Spadafore and Spitzley said additional social workers could help resolve conflicts and mitigate the need for a heavier police response for issues like homelessness or substance abuse — potentially freeing up road patrol officers to focus more on longer term criminal investigations.

LPD’s current training budget is less than $250,000 for all 206 police officers. The committee would like to see that amount increased to enhance the quality of law enforcement protocols. Additional training could also help mitigate systemic police discrimination, Spitzley explained. 

“I really don’t think these priorities we’re putting together are off target here,” she added.

Additionally, the committee also discussed a desire to bring on a full-time grant writer to the city to help assist community organizations and nonprofits as they work to fill the gaps. Those grants, Spitzley said, could help serve as a broader reinvestment into Black neighborhoods.

“People want funds redirected to the community, and that’s exactly what this is doing,” Spitzley said. “This can all help to build in more contact with residents so some aren’t calling the police all the time and maybe aren’t always relying on a uniformed officer in a police car to come in.”

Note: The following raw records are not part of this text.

{"compound": "WMo", "space_group": "Cmmm", "method": "PBEsol", "lattice constant a [Å]": 3.144, "lattice constant b [Å]": 4.444, "lattice constant c [Å]": 4.441, "density [g/cm³]": 14.98, "mean distance to the nearest neighbour [Å]": 2.720}
{"compound": "CdZnS2", "space_group": "P-4m2", "method": "r²SCAN", "lattice constant a [Å]": 3.956, "lattice constant c [Å]": 5.710, "density [g/cm³]": 4.494, "mean distance to the nearest neighbour [Å]": 2.398}
{"compound": "δ-AuSn", "method": "PBEsol", "lattice constant a [Å]": 4.336, "lattice constant c [Å]": 5.540, "density [g/cm³]": 11.62, "mean distance to the nearest neighbour [Å]": 2.816, "lab value": "a = 4.323, c = 5.523 Å (NiAs (B8) type, powder, X-ray diffraction), density 11.833 g/cm³ (287.8 K, specific gravity of alloy at this composition)"}
{"compound": "InAlSb2", "space_group": "P-4m2", "method": "PBEsol", "lattice constant a [Å]": 4.487, "lattice constant c [Å]": 6.323, "density [g/cm³]": 5.026, "mean distance to the nearest neighbour [Å]": 2.716, "shortest distance from In to its first shell of neighbours [Å]": 2.805, "longest distance from In to its first shell of neighbours [Å]": 2.805}
{"compound": "Ba2InTaO6", "space_group": "Fm-3m", "method": "r²SCAN", "lattice constant a [Å]": 8.314, "density [g/cm³]": 7.702, "mean distance to the nearest neighbour [Å]": 2.199, "lab value": "a = 8.296 Å"}
{"compound": "D022 TaAl3", "system": "P = 6 GPa", "method": "PBEsol", "lattice constant a [Å]": 3.779, "lattice constant c [Å]": 8.385, "density [g/cm³]": 7.262, "mean distance to the nearest neighbour [Å]": 2.672, "shortest distance from Al to its first shell of neighbours [Å]": 2.672, "longest distance from Al to its first shell of neighbours [Å]": 2.822, "lab value": "TaAl3 (I4/mmm) at ambient pressure: density 7.02 g/cm³ (298 K); TaAl3 (TiAl3 type (DO22), I4/mmm) at ambient pressure: a = 3.85 Å"}
{"compound": "RbO3Br", "space_group": "R3m", "system": "biaxially strained by -1% in the (0001) plane", "method": "r²SCAN", "lattice constant a [Å]": 6.134, "lattice constant c [Å]": 8.146, "density [g/cm³]": 4.005, "shortest distance from Rb to its first shell of neighbours [Å]": 3.040, "longest distance from Rb to its first shell of neighbours [Å]": 3.109, "lab value": "unstrained RbO3Br (R3m): a = 6.218, c = 8.099 Å"}
{"compound": "rock-salt SrS", "space_group": "Fm-3m", "system": "biaxially strained by +1.5% in the (111) plane", "method": "PBEsol", "lattice constant a [Å]": 6.004, "density [g/cm³]": 3.675, "mean distance to the nearest neighbour [Å]": 3.002, "shortest distance from S to its first shell of neighbours [Å]": 3.002, "longest distance from S to its first shell of neighbours [Å]": 3.002, "strain normal to the (111) plane [%]": -1.229, "lab value": "unstrained SrS (Fm-3m): a = 6.02 Å; unstrained SrS (cubic, Fm-3m): density 3.7 g/cm³ (288 K)"}
{"compound": "ScGaN2", "space_group": "P3m1", "system": "biaxially strained by -1.5% in the (0001) plane", "method": "PBEsol", "lattice constant a [Å]": 3.308, "lattice constant c [Å]": 5.312, "density [g/cm³]": 4.707, "mean distance to the nearest neighbour [Å]": 1.976, "shortest distance from Ga to its first shell of neighbours [Å]": 1.945, "longest distance from Ga to its first shell of neighbours [Å]": 1.994}
{"compound": "B2 TiRu", "space_group": "Pm-3m", "method": "PBEsol", "lattice constant a [Å]": 3.046, "density [g/cm³]": 8.751, "mean distance to the nearest neighbour [Å]": 2.638, "lab value": "a = 3.067 Å (B2)"}
{"compound": "wurtzite AlN", "method": "PBEsol", "lattice constant a [Å]": 3.115, "lattice constant c [Å]": 4.989, "density [g/cm³]": 3.248, "mean distance to the nearest neighbour [Å]": 1.893, "lab value": "a = 3.11, c = 4.979 Å (hexagonal), density 3230 kg/m³ (wurtzite, 300 K)"}
{"compound": "H2CdO2", "space_group": "P-3m1", "system": "+2% biaxial strain in the (0001) plane", "method": "PBE+D3(BJ)", "lattice constant a [Å]": 3.612, "lattice constant c [Å]": 4.497, "density [g/cm³]": 4.785, "mean distance to the nearest neighbour [Å]": 1.244, "strain normal to the (0001) plane [%]": -1.704, "lab value": "unstrained H2CdO2 (P-3m1): a = 3.475, c = 4.67 Å; unstrained H2CdO2 (hexagonal, P-3m1): density 4.79 g/cm³"}
{"compound": "zinc-blende AlP", "method": "PBEsol", "lattice constant a [Å]": 5.476, "density [g/cm³]": 2.344, "mean distance to the nearest neighbour [Å]": 2.371, "mean distance from P to its 4 nearest neighbours [Å]": 2.371, "lab value": "a = 5.45 Å (zincblende, 298 K), density 2.4 g/cm³ (cubic, 300 K)"}
{"compound": "Ca2PI", "space_group": "R-3m", "system": "P = 4 GPa", "method": "PBEsol", "lattice constant a [Å]": 4.135, "lattice constant c [Å]": 21.13, "density [g/cm³]": 3.790, "mean distance to the nearest neighbour [Å]": 2.871, "shortest distance from I to its first shell of neighbours [Å]": 3.203, "longest distance from I to its first shell of neighbours [Å]": 3.203, "lab value": "Ca2PI (R-3m) at ambient pressure: a = 4.31, c = 22.19 Å (diffraction)"}
{"compound": "zinc-blende MgTe", "method": "PBEsol", "lattice constant a [Å]": 6.436, "density [g/cm³]": 3.784, "mean distance to the nearest neighbour [Å]": 2.787, "mean distance from Mg to its 4 nearest neighbours [Å]": 2.787, "lab value": "a = 6.42 Å (zincblende); MgTe (wurtzite, P63mc): density 3.85 g/cm³"}
{"compound": "GeSiC2", "space_group": "R3m", "method": "PBEsol", "lattice constant a [Å]": 3.148, "lattice constant c [Å]": 16.15, "density [g/cm³]": 4.482, "mean distance to the nearest neighbour [Å]": 1.765, "shortest distance from Ge to its first shell of neighbours [Å]": 1.967, "longest distance from Ge to its first shell of neighbours [Å]": 1.967}
{"compound": "D022 TiAl3", "method": "PBEsol", "lattice constant a [Å]": 3.816, "lattice constant c [Å]": 8.557, "density [g/cm³]": 3.434, "mean distance to the nearest neighbour [Å]": 2.698, "lab value": "a = 3.846, c = 8.607 Å, density 3.37 g/cm³ (tetragonal)"}
{"compound": "NaCl-type CaTe", "method": "PBEsol", "lattice constant a [Å]": 6.297, "density [g/cm³]": 4.460, "mean distance to the nearest neighbour [Å]": 3.149, "shortest distance from Ca to its first shell of neighbours [Å]": 3.149, "longest distance from Ca to its first shell of neighbours [Å]": 3.149, "lab value": "a = 6.35 Å (NaCl type, 298 K), density 4.33 g/cm³ (B1)"}
{"compound": "1T-PdTe2", "system": "biaxially strained by -0.8% in the (0001) plane", "method": "PBEsol", "lattice constant a [Å]": 4.009, "lattice constant c [Å]": 5.111, "density [g/cm³]": 8.442, "mean distance to the nearest neighbour [Å]": 2.691, "shortest distance from Te to its first shell of neighbours [Å]": 2.691, "longest distance from Te to its first shell of neighbours [Å]": 2.691, "lab value": "unstrained PdTe2 (CdI2 type (C6), P-3m1): a = 4.03, c = 5.12 Å; unstrained PdTe2 (CdI2 type, P-3m1): density 8.29 g/cm³ (polycrystal)"}
{"compound": "B1 ScAs", "method": "PBEsol", "lattice constant a [Å]": 5.411, "density [g/cm³]": 5.027, "mean distance to the nearest neighbour [Å]": 2.705, "shortest distance from As to its first shell of neighbours [Å]": 2.705, "longest distance from As to its first shell of neighbours [Å]": 2.705, "lab value": "a = 5.487 Å (NaCl type)"}
{"compound": "HfNi2Si2", "space_group": "Fmmm", "method": "PBEsol", "lattice constant a [Å]": 5.248, "lattice constant b [Å]": 5.251, "lattice constant c [Å]": 9.598, "density [g/cm³]": 8.841, "mean distance to the nearest neighbour [Å]": 2.365, "mean distance from Hf to its 16 nearest neighbours [Å]": 2.949}
{"compound": "fcc Al", "method": "PBEsol", "lattice constant a [Å]": 4.012, "density [g/cm³]": 2.775, "mean distance to the nearest neighbour [Å]": 2.837, "mean distance from Al to its 12 nearest neighbours [Å]": 2.837, "lab value": "a = 4.04 Å (fcc, 298 K), density 2.7 g/cm³ (cubic, 293 K)"}
{"compound": "altaite (PbTe)", "method": "PBEsol", "lattice constant a [Å]": 6.436, "density [g/cm³]": 8.341, "mean distance to the nearest neighbour [Å]": 3.218, "lab value": "a = 6.454 Å (300 K), density 8242 kg/m³, or 8.242 g/cm³ (cubic, 300 K)"}
{"compound": "half-Heusler TiPtGe", "space_group": "F-43m", "system": "P = 3 GPa", "method": "PBEsol", "lattice constant a [Å]": 5.885, "density [g/cm³]": 10.29, "mean distance to the nearest neighbour [Å]": 2.548, "shortest distance from Ge to its first shell of neighbours [Å]": 2.548, "longest distance from Ge to its first shell of neighbours [Å]": 2.548, "change in volume [%]": -1.705, "lab value": "TiPtGe (F-43m) at ambient pressure: a = 5.935 Å (powder, diffraction)"}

Betz applauds any effort to reinvest in social services for Lansing neighborhoods, but said he still won’t support any proposed budget priorities that would increase police funding. Those who won’t support broader efforts to defund the police will continue to see “public pressure,” he said.

“If you won’t stand alongside the Black Lives Matter movement, there will be some real public pressure applied,” Betz added. “We cannot continue to uphold this racist institution of policing.”

Spitzley said City Attorney Jim Smiertka’s office recently voiced unspecific “concerns” related to the legality of Betz and Dunbar’s divestment proposal. Those will be discussed next month. Until then, the committee will stay focused on budget priorities that will be approved in October.

Schor was hesitant today to endorse any priorities before they’re approved by the City Council. He said his annual budget proposal — as usual — will be based on available funding, though he labeled social workers, training and grant writing as “very important” for the future of the city.